▶ Assignment
Locate the line that contains "biaxial strain parallel" in the entries below, then repeat it and every following line through the line that contains "effective mass m_h*", exactly, and no others.
*-*-*
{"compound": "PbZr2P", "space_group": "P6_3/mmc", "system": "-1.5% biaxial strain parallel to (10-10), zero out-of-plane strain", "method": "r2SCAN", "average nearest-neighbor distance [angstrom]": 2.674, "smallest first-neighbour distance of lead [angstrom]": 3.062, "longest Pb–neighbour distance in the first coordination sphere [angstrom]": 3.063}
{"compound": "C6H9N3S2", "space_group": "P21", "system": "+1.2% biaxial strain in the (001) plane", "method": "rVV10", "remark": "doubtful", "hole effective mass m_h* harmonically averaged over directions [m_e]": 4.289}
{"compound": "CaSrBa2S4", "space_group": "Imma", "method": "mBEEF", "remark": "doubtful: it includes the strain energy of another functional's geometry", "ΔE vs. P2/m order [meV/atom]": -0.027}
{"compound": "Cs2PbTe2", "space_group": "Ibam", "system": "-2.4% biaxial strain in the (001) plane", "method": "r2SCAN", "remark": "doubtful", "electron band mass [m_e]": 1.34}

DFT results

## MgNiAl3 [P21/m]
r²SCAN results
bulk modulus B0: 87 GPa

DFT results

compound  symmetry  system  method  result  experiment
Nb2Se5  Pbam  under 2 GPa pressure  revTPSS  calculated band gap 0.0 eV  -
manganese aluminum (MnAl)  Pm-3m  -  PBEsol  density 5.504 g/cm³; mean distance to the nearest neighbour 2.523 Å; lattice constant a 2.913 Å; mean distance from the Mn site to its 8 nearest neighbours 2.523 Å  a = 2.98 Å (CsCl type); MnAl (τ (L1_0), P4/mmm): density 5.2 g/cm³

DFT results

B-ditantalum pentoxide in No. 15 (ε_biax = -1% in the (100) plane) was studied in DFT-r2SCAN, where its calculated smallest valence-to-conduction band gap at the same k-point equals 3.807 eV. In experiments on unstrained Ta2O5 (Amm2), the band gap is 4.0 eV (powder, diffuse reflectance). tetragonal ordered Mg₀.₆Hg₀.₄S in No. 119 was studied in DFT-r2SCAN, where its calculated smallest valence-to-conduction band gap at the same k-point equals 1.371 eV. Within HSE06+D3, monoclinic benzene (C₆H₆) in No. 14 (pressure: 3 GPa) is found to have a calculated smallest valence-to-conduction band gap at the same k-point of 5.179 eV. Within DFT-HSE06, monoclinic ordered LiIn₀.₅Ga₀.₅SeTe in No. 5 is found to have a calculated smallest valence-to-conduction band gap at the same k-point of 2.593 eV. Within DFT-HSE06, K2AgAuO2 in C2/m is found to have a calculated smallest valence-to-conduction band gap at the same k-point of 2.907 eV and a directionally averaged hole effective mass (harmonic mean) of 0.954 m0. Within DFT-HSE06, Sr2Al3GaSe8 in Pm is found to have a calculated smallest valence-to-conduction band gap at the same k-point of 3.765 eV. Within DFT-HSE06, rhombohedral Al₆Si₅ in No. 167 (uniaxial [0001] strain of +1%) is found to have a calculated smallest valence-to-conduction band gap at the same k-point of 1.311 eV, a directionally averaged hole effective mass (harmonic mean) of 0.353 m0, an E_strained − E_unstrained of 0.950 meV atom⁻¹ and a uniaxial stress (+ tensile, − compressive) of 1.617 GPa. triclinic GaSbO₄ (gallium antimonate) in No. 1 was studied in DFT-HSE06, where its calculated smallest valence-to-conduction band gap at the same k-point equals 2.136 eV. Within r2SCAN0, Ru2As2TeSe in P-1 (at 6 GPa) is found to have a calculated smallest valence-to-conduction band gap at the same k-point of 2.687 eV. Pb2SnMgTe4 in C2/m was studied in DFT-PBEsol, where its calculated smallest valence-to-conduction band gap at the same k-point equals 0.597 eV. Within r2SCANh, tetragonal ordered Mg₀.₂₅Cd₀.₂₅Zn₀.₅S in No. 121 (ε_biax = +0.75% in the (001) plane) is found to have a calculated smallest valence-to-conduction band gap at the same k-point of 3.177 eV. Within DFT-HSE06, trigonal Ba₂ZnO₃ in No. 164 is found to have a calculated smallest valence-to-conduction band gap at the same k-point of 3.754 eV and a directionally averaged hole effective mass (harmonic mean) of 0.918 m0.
*-*-*
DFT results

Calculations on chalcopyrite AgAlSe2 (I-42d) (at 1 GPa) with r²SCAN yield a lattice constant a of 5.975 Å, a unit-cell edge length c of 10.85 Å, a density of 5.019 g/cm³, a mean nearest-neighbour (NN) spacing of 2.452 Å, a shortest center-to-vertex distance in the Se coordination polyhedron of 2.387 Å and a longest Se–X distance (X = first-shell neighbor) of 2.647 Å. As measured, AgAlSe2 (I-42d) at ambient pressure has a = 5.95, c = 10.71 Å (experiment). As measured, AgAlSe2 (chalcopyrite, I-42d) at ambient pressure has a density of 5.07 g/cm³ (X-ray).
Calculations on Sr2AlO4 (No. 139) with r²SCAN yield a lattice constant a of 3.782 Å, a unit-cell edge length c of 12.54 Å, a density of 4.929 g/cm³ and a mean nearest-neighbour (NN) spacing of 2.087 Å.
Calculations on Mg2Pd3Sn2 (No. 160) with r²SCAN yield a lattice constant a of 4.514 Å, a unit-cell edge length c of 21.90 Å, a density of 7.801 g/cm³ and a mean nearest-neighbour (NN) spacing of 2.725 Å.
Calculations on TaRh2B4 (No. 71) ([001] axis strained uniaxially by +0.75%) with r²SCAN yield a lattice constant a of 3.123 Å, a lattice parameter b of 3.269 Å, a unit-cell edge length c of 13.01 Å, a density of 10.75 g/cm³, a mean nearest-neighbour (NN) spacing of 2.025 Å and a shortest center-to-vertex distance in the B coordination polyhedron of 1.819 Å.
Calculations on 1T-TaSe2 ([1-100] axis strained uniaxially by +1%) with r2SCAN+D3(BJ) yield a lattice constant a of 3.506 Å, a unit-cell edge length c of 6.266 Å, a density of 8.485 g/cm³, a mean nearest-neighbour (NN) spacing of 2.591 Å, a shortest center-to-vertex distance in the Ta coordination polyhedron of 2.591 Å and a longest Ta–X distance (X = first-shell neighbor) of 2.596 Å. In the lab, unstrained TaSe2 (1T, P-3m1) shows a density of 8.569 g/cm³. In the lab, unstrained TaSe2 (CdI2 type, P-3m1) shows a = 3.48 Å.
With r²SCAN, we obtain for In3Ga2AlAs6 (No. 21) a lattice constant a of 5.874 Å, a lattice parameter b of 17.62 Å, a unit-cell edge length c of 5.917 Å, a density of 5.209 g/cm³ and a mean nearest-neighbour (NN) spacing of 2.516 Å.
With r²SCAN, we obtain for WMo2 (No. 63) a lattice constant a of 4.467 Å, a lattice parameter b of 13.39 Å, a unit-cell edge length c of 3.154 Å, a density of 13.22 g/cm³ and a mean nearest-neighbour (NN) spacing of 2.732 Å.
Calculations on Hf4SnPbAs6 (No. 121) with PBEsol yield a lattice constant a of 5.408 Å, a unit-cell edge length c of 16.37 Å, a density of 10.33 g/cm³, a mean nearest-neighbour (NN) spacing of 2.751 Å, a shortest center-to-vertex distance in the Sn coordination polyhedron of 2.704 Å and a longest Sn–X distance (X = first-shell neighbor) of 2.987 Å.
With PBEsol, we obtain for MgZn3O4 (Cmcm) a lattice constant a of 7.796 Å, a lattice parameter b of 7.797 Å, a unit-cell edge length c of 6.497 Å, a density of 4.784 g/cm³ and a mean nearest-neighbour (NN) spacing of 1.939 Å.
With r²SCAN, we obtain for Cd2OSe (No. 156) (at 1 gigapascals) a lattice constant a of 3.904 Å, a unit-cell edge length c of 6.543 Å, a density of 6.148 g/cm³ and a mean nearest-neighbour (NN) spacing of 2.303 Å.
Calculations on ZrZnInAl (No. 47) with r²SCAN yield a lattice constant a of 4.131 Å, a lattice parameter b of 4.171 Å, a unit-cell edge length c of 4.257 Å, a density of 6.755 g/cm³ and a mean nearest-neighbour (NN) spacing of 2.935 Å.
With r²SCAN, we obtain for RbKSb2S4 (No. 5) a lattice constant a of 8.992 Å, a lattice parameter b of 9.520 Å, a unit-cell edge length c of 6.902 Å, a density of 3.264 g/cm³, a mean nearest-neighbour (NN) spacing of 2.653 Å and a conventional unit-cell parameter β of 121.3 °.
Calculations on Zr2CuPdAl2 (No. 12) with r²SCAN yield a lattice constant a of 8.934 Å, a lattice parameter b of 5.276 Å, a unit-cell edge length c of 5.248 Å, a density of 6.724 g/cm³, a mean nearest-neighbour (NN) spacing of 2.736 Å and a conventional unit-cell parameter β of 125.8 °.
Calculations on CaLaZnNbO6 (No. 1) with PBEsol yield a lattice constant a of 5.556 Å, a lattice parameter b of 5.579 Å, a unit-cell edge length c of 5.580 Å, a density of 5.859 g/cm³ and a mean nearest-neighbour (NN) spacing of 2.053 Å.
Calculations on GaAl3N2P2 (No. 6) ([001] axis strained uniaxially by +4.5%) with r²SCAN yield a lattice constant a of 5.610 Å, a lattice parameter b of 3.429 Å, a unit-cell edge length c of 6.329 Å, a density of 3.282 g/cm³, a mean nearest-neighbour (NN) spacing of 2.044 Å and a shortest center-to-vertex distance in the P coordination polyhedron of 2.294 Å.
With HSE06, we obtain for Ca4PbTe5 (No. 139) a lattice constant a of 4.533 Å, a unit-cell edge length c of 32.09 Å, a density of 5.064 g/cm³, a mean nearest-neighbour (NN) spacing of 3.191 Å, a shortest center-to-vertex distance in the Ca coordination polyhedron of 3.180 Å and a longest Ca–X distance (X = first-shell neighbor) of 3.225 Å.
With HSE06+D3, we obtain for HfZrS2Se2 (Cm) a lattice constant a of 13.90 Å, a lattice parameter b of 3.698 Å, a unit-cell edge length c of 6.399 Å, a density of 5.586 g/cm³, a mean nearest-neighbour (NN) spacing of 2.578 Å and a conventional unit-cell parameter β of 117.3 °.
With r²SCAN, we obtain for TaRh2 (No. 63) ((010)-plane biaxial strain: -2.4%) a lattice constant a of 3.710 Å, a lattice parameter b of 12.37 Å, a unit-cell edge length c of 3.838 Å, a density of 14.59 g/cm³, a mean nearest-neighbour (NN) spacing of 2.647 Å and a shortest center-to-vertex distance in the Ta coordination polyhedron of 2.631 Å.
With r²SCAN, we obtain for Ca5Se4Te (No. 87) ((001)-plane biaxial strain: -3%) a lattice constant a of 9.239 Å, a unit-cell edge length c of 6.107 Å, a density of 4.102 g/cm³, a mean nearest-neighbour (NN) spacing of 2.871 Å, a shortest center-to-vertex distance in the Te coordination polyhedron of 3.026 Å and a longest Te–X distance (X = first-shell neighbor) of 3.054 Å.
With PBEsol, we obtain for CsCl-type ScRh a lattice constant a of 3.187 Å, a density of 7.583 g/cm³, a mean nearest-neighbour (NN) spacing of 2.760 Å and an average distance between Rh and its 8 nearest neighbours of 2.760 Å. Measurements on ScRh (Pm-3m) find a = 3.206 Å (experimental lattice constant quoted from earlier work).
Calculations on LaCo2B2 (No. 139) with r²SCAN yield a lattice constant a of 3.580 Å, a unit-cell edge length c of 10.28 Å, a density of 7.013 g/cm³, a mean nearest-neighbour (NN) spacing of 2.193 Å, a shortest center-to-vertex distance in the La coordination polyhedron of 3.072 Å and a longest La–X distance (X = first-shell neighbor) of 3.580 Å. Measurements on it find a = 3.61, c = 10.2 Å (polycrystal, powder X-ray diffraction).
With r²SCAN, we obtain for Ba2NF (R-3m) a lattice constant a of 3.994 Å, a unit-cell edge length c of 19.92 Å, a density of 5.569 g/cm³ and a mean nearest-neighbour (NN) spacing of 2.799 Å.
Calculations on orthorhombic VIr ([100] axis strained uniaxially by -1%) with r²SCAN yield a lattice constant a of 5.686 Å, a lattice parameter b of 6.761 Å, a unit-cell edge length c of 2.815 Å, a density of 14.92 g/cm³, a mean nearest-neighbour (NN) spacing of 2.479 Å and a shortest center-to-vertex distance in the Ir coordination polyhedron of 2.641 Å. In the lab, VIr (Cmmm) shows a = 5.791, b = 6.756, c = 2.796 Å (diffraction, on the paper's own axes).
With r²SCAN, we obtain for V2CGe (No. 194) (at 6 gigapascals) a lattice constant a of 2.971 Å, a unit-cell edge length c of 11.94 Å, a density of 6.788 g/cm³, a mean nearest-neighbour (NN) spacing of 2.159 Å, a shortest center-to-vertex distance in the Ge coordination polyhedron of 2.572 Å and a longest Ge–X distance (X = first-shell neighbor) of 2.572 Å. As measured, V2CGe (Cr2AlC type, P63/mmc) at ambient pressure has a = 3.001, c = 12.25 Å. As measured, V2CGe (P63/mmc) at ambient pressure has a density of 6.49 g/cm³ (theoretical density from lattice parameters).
*-*-*
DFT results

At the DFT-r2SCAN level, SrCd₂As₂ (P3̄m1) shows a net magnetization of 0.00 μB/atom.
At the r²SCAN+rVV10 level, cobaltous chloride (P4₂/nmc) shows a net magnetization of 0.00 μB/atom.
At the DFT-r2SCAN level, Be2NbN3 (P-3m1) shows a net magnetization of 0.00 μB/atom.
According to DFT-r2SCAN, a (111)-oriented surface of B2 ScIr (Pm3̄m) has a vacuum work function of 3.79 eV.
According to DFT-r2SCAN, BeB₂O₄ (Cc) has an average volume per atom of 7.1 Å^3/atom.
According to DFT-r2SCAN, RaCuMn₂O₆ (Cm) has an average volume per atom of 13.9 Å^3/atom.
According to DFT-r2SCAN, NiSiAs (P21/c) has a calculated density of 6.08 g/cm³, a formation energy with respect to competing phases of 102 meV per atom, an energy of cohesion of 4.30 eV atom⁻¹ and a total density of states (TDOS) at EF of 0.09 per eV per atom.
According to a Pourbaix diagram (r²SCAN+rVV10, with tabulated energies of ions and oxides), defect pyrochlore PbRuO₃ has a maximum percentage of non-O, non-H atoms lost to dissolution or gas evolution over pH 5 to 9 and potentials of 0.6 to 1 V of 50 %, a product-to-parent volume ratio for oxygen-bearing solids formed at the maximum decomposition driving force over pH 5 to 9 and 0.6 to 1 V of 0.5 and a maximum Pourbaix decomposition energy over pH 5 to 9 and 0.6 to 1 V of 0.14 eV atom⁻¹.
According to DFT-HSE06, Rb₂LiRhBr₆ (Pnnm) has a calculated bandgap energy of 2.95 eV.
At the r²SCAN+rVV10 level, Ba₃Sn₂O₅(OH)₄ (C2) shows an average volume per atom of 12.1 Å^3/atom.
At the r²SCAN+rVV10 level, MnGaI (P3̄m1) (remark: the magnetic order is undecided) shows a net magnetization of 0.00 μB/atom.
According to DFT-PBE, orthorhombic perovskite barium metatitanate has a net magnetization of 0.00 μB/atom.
*-*-*
▶ Response to this exercise
{"compound": "PbZr2P", "space_group": "P6_3/mmc", "system": "-1.5% biaxial strain parallel to (10-10), zero out-of-plane strain", "method": "r2SCAN", "average nearest-neighbor distance [angstrom]": 2.674, "smallest first-neighbour distance of lead [angstrom]": 3.062, "longest Pb–neighbour distance in the first coordination sphere [angstrom]": 3.063}
{"compound": "C6H9N3S2", "space_group": "P21", "system": "+1.2% biaxial strain in the (001) plane", "method": "rVV10", "remark": "doubtful", "hole effective mass m_h* harmonically averaged over directions [m_e]": 4.289}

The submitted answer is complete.